Anyone have experience on choosing timesteps for MOM6 (panan runs in particular)? We currently are using DT (baroclinic) = 900 for the 1/10th panan. This seems long already compared to ACCESS-OM2-01. But can we push it further, have we tried? Is it the same process as ACCESS-OM2-01? i.e. are we fine to try to push it further unless we get crashes?
The mom6.out
, ocean.stats
and ocean.stats.nc
all have maximum CFL information, depending on how you want to parse it. As long as this remains under 0.5, there won’t be velocity truncations. The other trick in MOM6 is that the DT_THERM
(thermodynamic/tracer adection timestep) can be longer than the baroclinic one, which could save a bit too.
That’s useful thanks Angus! And how do we decide how long DT_THERM can be?
Also, any info on limits on the coupler timestep would be useful too while we’re at it, since it seems like they’re all supposed to be multiples of one another.
I don’t actually know what the limiting factor on this would be. I guess as it gets longer you decouple the dynamics from the thermodynamic state. I’ve only really seen this in the range of 2-4x DT
, though I don’t know if those values were any better motivated!
I think this would mostly affect the atmospheric forcing. My understanding is that SIS2 has a “fast” timestep that is closely-coupled with MOM6, but the “slow” timestep probably still goes through the coupler. Anyway, on both these fronts I haven’t run across anything definitive regarding their limits. The ocean dynamics still tends to dominate overall runtime, so the baroclinic timestep is the primary control for this.

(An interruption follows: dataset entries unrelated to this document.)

DFT results

At the a fit to the RPA's screening (on r2SCAN's bands) level, orthorhombic CuBe2AlS4 (space group Pmn2_1) shows an inverse range of the screening of 1.31 Å⁻¹.
According to r2SCAN, Mg3Ni4ScTi8O24 (space group R-3) (remark: the magnetic order is undecided) has a net magnetic moment of 0.07 μB per atom.
According to r2SCAN+rVV10, the (010) surface plane of monoclinic Ba5Ru2O9(O2) (space group C2/c) has a surface energy of 0.98 J/m².
According to r2SCAN, a helium interstitial in tetragonal zircon BiVO4 (space group I4_1/amd) has a binding energy of one added He atom of -0.74 eV, a volume that one added He atom takes up of 3.6 Å³ and a change of the cell's net moment with one He atom added of 0.00 μB.
According to r2SCAN, cubic Sr4Sb6O19 (space group I23) has a volume of 14.2 Å³ per atom.
According to HSE06, hexagonal ScGaO3 (space group P6_3/mmc) has a calculated band gap of 4.70 eV.
At the r2SCAN level, the (110) surface of Sr2InSbO6 (space group P21/c) shows a surface energy of 1.32 J/m².
According to the RPA on parting layers (on PBEsol's orbitals, with r2SCAN+D4's spacing and relaxation), VO2F·H2O (space group Pc) has an exfoliation energy by the RPA of 33.3 meV/Å².
According to r2SCAN+U, a neutral vacancy on the oxygen sublattice in orthorhombic Li2MgMnSc2O6 (space group Fddd) has a change of the net moment by a vacancy of 0.00 μB.
At the HSE06 level, orthorhombic InGa3Sb3As (space group Pmn2_1) shows a net magnetic moment of 0.00 μB per atom.
At the r2SCAN+rVV10 level, monoclinic PdS2(100) surface (space group C2/c) shows an ionization potential of 5.46 eV.
At the HSE06 level, orthorhombic Al2O3 (space group Imma) shows a formation energy of -3.12 eV per atom. When Al2O3 (α, R-3c) is measured, the formation enthalpy is -1675.7 kJ/mol, or -3.4735 eV/atom.
According to r2SCAN, monoclinic SnB4O7 (space group P2/c) has a density of 3.50 g/cm³, an energy above competing phases of 46 meV/atom and a cohesive energy of 6.31 eV/atom. Experiment gives SnB4O7 (β, Pmn21) a density of 4.44 g/cm³ (calculated from X-ray cell).
At the r2SCAN+rVV10 level, rhombohedral KScTeSe (space group R3m) shows a net magnetic moment of 0.00 μB per atom.
According to r2SCAN, rhombohedral Sc3Mo8N16(10-17) surface (space group R-3m) has a surface energy of 2.20 J/m².
At the Slack's formula on r2SCAN's elastic constants level, triclinic Sr23CePoTe7O48 (space group P-1) shows a lattice thermal conductivity at 300 K by Slack's formula of 1.6 W/(m K).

At the DFT (LDA) level, Y3O (yttrium oxide) (No. 182) shows a DOS near E_F (about ±0.4 eV) of 1.153 states/eV per atom.
At the DFT-r2SCAN level, Al-site Si (Si_Al) (site 2 of 3) in InAl3N2P2 (No. 156) (1 in 12) shows a DOS near E_F (about ±0.4 eV) of 0.135 states/eV per atom.
According to DFT-r2SCAN, Bi-site Ge (Ge_Bi) (5-fold site) in SrPd2Bi2 intermetallic (No. 2) (1 in 12) has a DOS near E_F (about ±0.4 eV) of 0.450 states/eV per atom.
According to HSE12s, S-site As (As_S) (site 1 of 8) in Hf2ZrNbS8 (hafnium zirconium niobium sulfide) (No. 156) (1 in 24) has a DOS near E_F (about ±0.4 eV) of 0.242 states/eV per atom.
According to DFT-HSE06, Al-site Fe (Fe_Al) (site 1 of 3) in Pt2NiAl3 intermetallic (No. 115) (1 in 12) (remark: doubtful: the cell isn't fully relaxed) has a DOS near E_F (about ±0.4 eV) of 0.362 states/eV per atom, a spin polarization ratio near the Fermi energy of -10.87 %, a cell spin magnetic moment of 7.445 μB and a maximum local spin moment of 3.596 μB.
At the rVV10 level, Te-site As (As_Te) (site 3 of 3) in Hf2Nb2S5Te3 (No. 6) (1 in 6) shows a DOS near E_F (about ±0.4 eV) of 0.473 states/eV per atom.
At the TM level, Sr3Cu2O7 (strontium copper oxide) (No. 139) shows a DOS near E_F (about ±0.4 eV) of 0.531 states/eV per atom.
At the DFT-PBEsol level, a neutral missing Zr atom (V_Zr) in ZrNb2N3 (zirconium niobium nitride) (No. 155) (48-atom cell) shows a DOS near E_F (about ±0.4 eV) of 0.330 states/eV per atom.
According to DFT-HSE06, Pt-site Ni (Ni_Pt) in CoPtGe4 (cobalt platinum germanide) (No. 166) (1 in 4) has a DOS near E_F (about ±0.4 eV) of 0.222 states/eV per atom.
At the WC level, a neutral Cu-on-Sc antisite in CaScCu2Ge2 (P-3m1) (24-atom cell) shows a DOS near E_F (about ±0.4 eV) of 0.398 states/eV per atom.
According to SOGGA, Pt-site Bi (Bi_Pt) (site 1 of 2) in VPt3S8 (vanadium platinum sulfide) (No. 164) (1 in 9) has a DOS near E_F (about ±0.4 eV) of 0.320 states/eV per atom, a spin polarization ratio near the Fermi energy of 55.76 % and a maximum local spin moment of 1.224 μB.
At the DFT-PBEsol level, Sr2NiGe (strontium nickel germanide) (No. 160) shows a DOS near E_F (about ±0.4 eV) of 0.847 states/eV per atom.
At the WC level, Pd substituting for Zn (6-fold site) in SrZn5 (P6/mmm) (1 in 30) shows a DOS near E_F (about ±0.4 eV) of 0.397 states/eV per atom.
According to BEEF-vdW, vanadium-site Mn (Mn_V) in V2Cl3Br3 (No. 189) (1 in 6) has a DOS near E_F (about ±0.4 eV) of 0.586 states/eV per atom, a spin polarization ratio near the Fermi energy of 97.47 %, a cell spin magnetic moment of 14 μB and a maximum local spin moment of 4.112 μB.
At the DFT-HSE06 level, C-site O (O_C) in Ti2VCN2 (No. 107) (1 in 5) shows a DOS near E_F (about ±0.4 eV) of 0.193 states/eV per atom, a spin polarization ratio near the Fermi energy of -23.17 %, a cell spin magnetic moment of 8.465 μB and a maximum local spin moment of 1.623 μB.
At the DFT-r2SCAN level, Ca2Ni4InSb3 (calcium nickel indium antimonide) (No. 21) shows a DOS near E_F (about ±0.4 eV) of 0.527 states/eV per atom.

After doing a bit more investigation (mostly listening to Bob talk about timestepping here and looking at timesteps in MOM6 examples), I think we can run with a longer tracer timestep (DT_THERM
) than we have been. The OM4 cases (both 1/4deg and 1/2deg) use DT_THERM = 7200
. We are currently running our panan-01 cases with DT_THERM = 1800
. I did a test of increasing this to 3600
and got a 20% speed up. It sounds like there is no reason to decrease DT_THERM
below 3600
even as we increase resolution. Hopefully this should improve our timing estimates for the 1/40th panan considerably.
Any opinions on whether we should use DT_THERM = 3600
or 7200
?
An update from our panan investigations:
The behaviour near the open boundary is very sensitive to the choice of DT_THERM. No idea why yet, but just highlighting that others should be aware of this.
@ashjbarnes @john_reilly @ChrisC28 have you noticed anything like this in your EAC config?
Hi Adele, thanks for highlighting this. I’ve been trying to figure out why I’m getting extremely high southward surface velocities concentrated at a seemingly random location on the northern boundary all week. Not sure if it’s the same behaviour as you’re seeing but it has only happened since increasing the horizontal and vertical resolution (from 10th degree, 75 levels → 30th degree, 150 levels).
I haven’t looked at density layers yet though. I’ll do a bit more digging and see if I’m getting similar behaviour. Would you mind sharing the notebook that you used to produce that figure?